How can one grant any validity to this report if it can not define the
intended beneficiary of this highly intrusive, privacy-busting, heavy-handed,
one-sided regulation of internet activity?


This document makes many claims that the destruction of privacy would create
some benefits to certain groups.  But privacy is a balancing of equities
and this document merely piles up anecdotal benefits without engaging in a
principled weighing of the competing equities.


Nor does the document address any measures to remediate the intrusion -
measures such as requiring those who wish to view whois to state, in writing on
a permanent record, the grounds and facts that create a need to view the
information, such as requiring that those who view whois to identify themselves
into a permanent record and authenticate that identity, such as publishing
statistics about how many times each viewer has examined whois, etc etc.


And missing from the voices in the document are the victims - the people
whose personal privacy is penetrated and whose families and lives could be, and
have been, harmed and endangered by ICANN's policies.  ICANN long ago
excluded the voice of the public.  But without that voice this document
must be considered vacuous, the product of systemic bias, and as nothing more
than an instance of Benjamin Franklin's two wolves and a lamb voting on what to
have for lunch.


The document makes claims based on some sort of notion of inertia deriving
from "historical uses" of whois.  I am one of those people who
have been part of the internet since the early 1970's.  My name is to be
found in many of the early versions of whois - such as the ARPAnet directories
from that era.  And I can state from my own experience that the original
purpose of such publications was a quasi-private roster of friends in a small
club and not a directory that was intended to be open to public access.  In
other words, the so-called history mentioned in the report is nothing more than
hearsay, gossip, and fantasy that diverges from the reality experienced by those
of us who were actually there.


On a minor note - the formatting of the document, in a word, sucketh. 
The business, registrar, ISP, and intellectual property constituency statements
are all headed by text in grand 20+pt font while the non-commercials are hidden
under a 12 point header that is lost in the numbering system.

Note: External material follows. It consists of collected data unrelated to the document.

{"compound": "Sr₂YAsO₆", "space_group": "Amm2", "method": "ML-r²SCAN", "mean lattice thermal conductivity with one isotope of each element at 300 K by the Boltzmann equation in r2SCAN [W/(m K)]": 3.7}
{"compound": "HoZnAsO", "space_group": "Fdd2", "method": "ML-r²SCAN", "mean lattice thermal conductivity with one isotope of each element at 300 K by the Boltzmann equation in r2SCAN [W/(m K)]": 3.8}
{"compound": "C₁₉H₁₄O₃", "space_group": "P1̄", "system": "T = 300 K", "method": "ML-r2SCAN+U", "isotopically pure lattice thermal conductivity [W/(m K)]": 1.54}
{"compound": "BeZnTeSe", "space_group": "R3m", "method": "ML-r2SCAN+rVV10", "mean lattice thermal conductivity with one isotope of each element at 300 K by the Boltzmann equation in r2SCAN [W/(m K)]": 28.7}
{"compound": "Cu₂PtWO₅", "space_group": "C2/m", "system": "T = 300 K", "method": "ML-r2SCAN+U", "isotopically pure lattice thermal conductivity [W/(m K)]": 3.4}
{"compound": "BaTa₂O₆", "space_group": "P6₃/mcm", "system": "T = 300 K", "method": "ML-r²SCAN", "isotopically pure lattice thermal conductivity [W/(m K)]": 3.8}
{"compound": "NaCaP", "space_group": "C2/m", "method": "ML-r²SCAN", "mean lattice thermal conductivity with one isotope of each element at 300 K by the Boltzmann equation in r2SCAN [W/(m K)]": 2.74}
{"compound": "BeFeBi₂Te₄S", "space_group": "R3̄m", "system": "temperature: 300", "method": "ML-r2SCAN+rVV10", "mean lattice thermal conductivity with one isotope of each element at 300 K by the Boltzmann equation in r2SCAN [W/(m K)]": 1.50}
{"compound": "LaY₃Te₆", "space_group": "C2", "system": "temperature: 300", "method": "ML-r²SCAN", "mean lattice thermal conductivity with one isotope of each element at 300 K by the Boltzmann equation in r2SCAN [W/(m K)]": 1.87}
{"compound": "Ba₅PtO₄", "space_group": "I4/mmm", "system": "T = 300 K", "method": "ML-r2SCAN+rVV10", "isotopically pure lattice thermal conductivity [W/(m K)]": 1.83}
{"compound": "Mg₃Sb₂", "space_group": "Pbcn", "system": "temperature: 300", "method": "ML-r²SCAN", "mean lattice thermal conductivity with one isotope of each element at 300 K by the Boltzmann equation in r2SCAN [W/(m K)]": 1.33}
{"compound": "La₂Cu₂O₅", "space_group": "C2/m", "system": "T = 300 K", "method": "ML-r²SCAN", "isotopically pure lattice thermal conductivity [W/(m K)]": 4.9}
{"compound": "Ca₂B₂S₅", "space_group": "Pbca", "method": "ML-r²SCAN", "mean lattice thermal conductivity with one isotope of each element at 300 K by the Boltzmann equation in r2SCAN [W/(m K)]": 1.22}
{"compound": "AlGaB₁₄P₁₆", "space_group": "P6₁", "method": "ML-r2SCAN+rVV10", "mean lattice thermal conductivity with one isotope of each element at 300 K by the Boltzmann equation in r2SCAN [W/(m K)]": 105}
{"compound": "MgBeMo₃O₈", "space_group": "P3m1", "system": "temperature: 300", "method": "ML-r²SCAN", "mean lattice thermal conductivity with one isotope of each element at 300 K by the Boltzmann equation in r2SCAN [W/(m K)]": 17.7}
{"compound": "Dy₅Cr(BO₃)₆", "space_group": "P3̄", "system": "T = 300 K", "method": "ML-r²SCAN", "isotopically pure lattice thermal conductivity [W/(m K)]": 4.2}
{"compound": "Li₃Tl₂RhO₆", "space_group": "C2/m", "system": "T = 300 K", "method": "ML-r²SCAN", "isotopically pure lattice thermal conductivity [W/(m K)]": 1.84}
{"compound": "Sr₂Mn₂TiO₈", "space_group": "C2/m", "system": "T = 300 K", "method": "ML-r2SCAN+U", "isotopically pure lattice thermal conductivity [W/(m K)]": 8.2}
{"compound": "CdInSbSe", "space_group": "R3m", "system": "T = 300 K", "method": "ML-r2SCAN+rVV10", "isotopically pure lattice thermal conductivity [W/(m K)]": 5.9}
{"compound": "Li₅AgAs₂", "space_group": "I4̄2d", "system": "T = 300 K", "method": "ML-r2SCAN+rVV10", "isotopically pure lattice thermal conductivity [W/(m K)]": 1.67}
{"compound": "KLiV₂P₄O₁₆", "space_group": "P2", "system": "T = 300 K", "method": "ML-r²SCAN", "isotopically pure lattice thermal conductivity [W/(m K)]": 1.52}
{"compound": "MgY₂Te₄", "space_group": "Cm", "system": "temperature: 300", "method": "ML-r²SCAN", "mean lattice thermal conductivity with one isotope of each element at 300 K by the Boltzmann equation in r2SCAN [W/(m K)]": 2.56}
{"compound": "RbBaNiBiF₁₀", "space_group": "Cc", "system": "T = 300 K", "method": "ML-r2SCAN+U", "isotopically pure lattice thermal conductivity [W/(m K)]": 0.73}
{"compound": "SrCo(AsO₄)(OH)", "space_group": "P2₁2₁2₁", "system": "T = 300 K", "method": "ML-r2SCAN+U", "isotopically pure lattice thermal conductivity [W/(m K)]": 2.15}
{"compound": "TiCF₇", "space_group": "P2₁", "system": "T = 300 K", "method": "ML-r2SCAN+U", "isotopically pure lattice thermal conductivity [W/(m K)]": 0.94}
{"compound": "Na₂CsIrO₄", "space_group": "P2/m", "system": "T = 300 K", "method": "ML-r²SCAN", "isotopically pure lattice thermal conductivity [W/(m K)]": 4.0}
{"compound": "Si₃AsP₂F₂₁", "space_group": "R3m", "system": "temperature: 300", "method": "ML-r²SCAN", "mean lattice thermal conductivity with one isotope of each element at 300 K by the Boltzmann equation in r2SCAN [W/(m K)]": 0.72}
{"compound": "Sr₂GeSb₂", "space_group": "P2₁/c", "system": "T = 300 K", "method": "ML-r²SCAN", "isotopically pure lattice thermal conductivity [W/(m K)]": 1.81}
{"compound": "Sr₃ScMoO₆", "space_group": "R3̄c", "system": "temperature: 300", "method": "ML-r²SCAN", "mean lattice thermal conductivity with one isotope of each element at 300 K by the Boltzmann equation in r2SCAN [W/(m K)]": 6.4}
{"compound": "Ca₂ScAlS₅", "space_group": "C2/c", "system": "T = 300 K", "method": "ML-r²SCAN", "isotopically pure lattice thermal conductivity [W/(m K)]": 1.63}
{"compound": "LiNdS₂", "space_group": "R3̄m", "system": "T = 300 K", "method": "ML-r2SCAN+rVV10", "isotopically pure lattice thermal conductivity [W/(m K)]": 2.15}
{"compound": "CaAg2(CO3)2", "space_group": "R-3m", "system": "at 300 K", "method": "ML-r²SCAN", "isotopically pure lattice thermal conductivity [W/(m K)]": 1.35}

As a whole, the document is worthless.  Only the Non-Commercial
constituency approaches the questions based on a principled analysis; the other
groups are simply making self-aggrandizing assertions.


I wonder - how many companies of the business constituency, lawyers of the
intellectual property constituency, and members of the other constituencies
would be willing to put their personal contact information and their company and
law-firm org-charts, and phone and address directories, up for anonymous public
browsing 24x7?  My guess is that the number would closely approximate
zero.  Yet these same people, who most likely stamp every one of their
company directories with non-disclosure labels, are the most willing to condemn
internet users to a hell that they themselves are not willing to endure.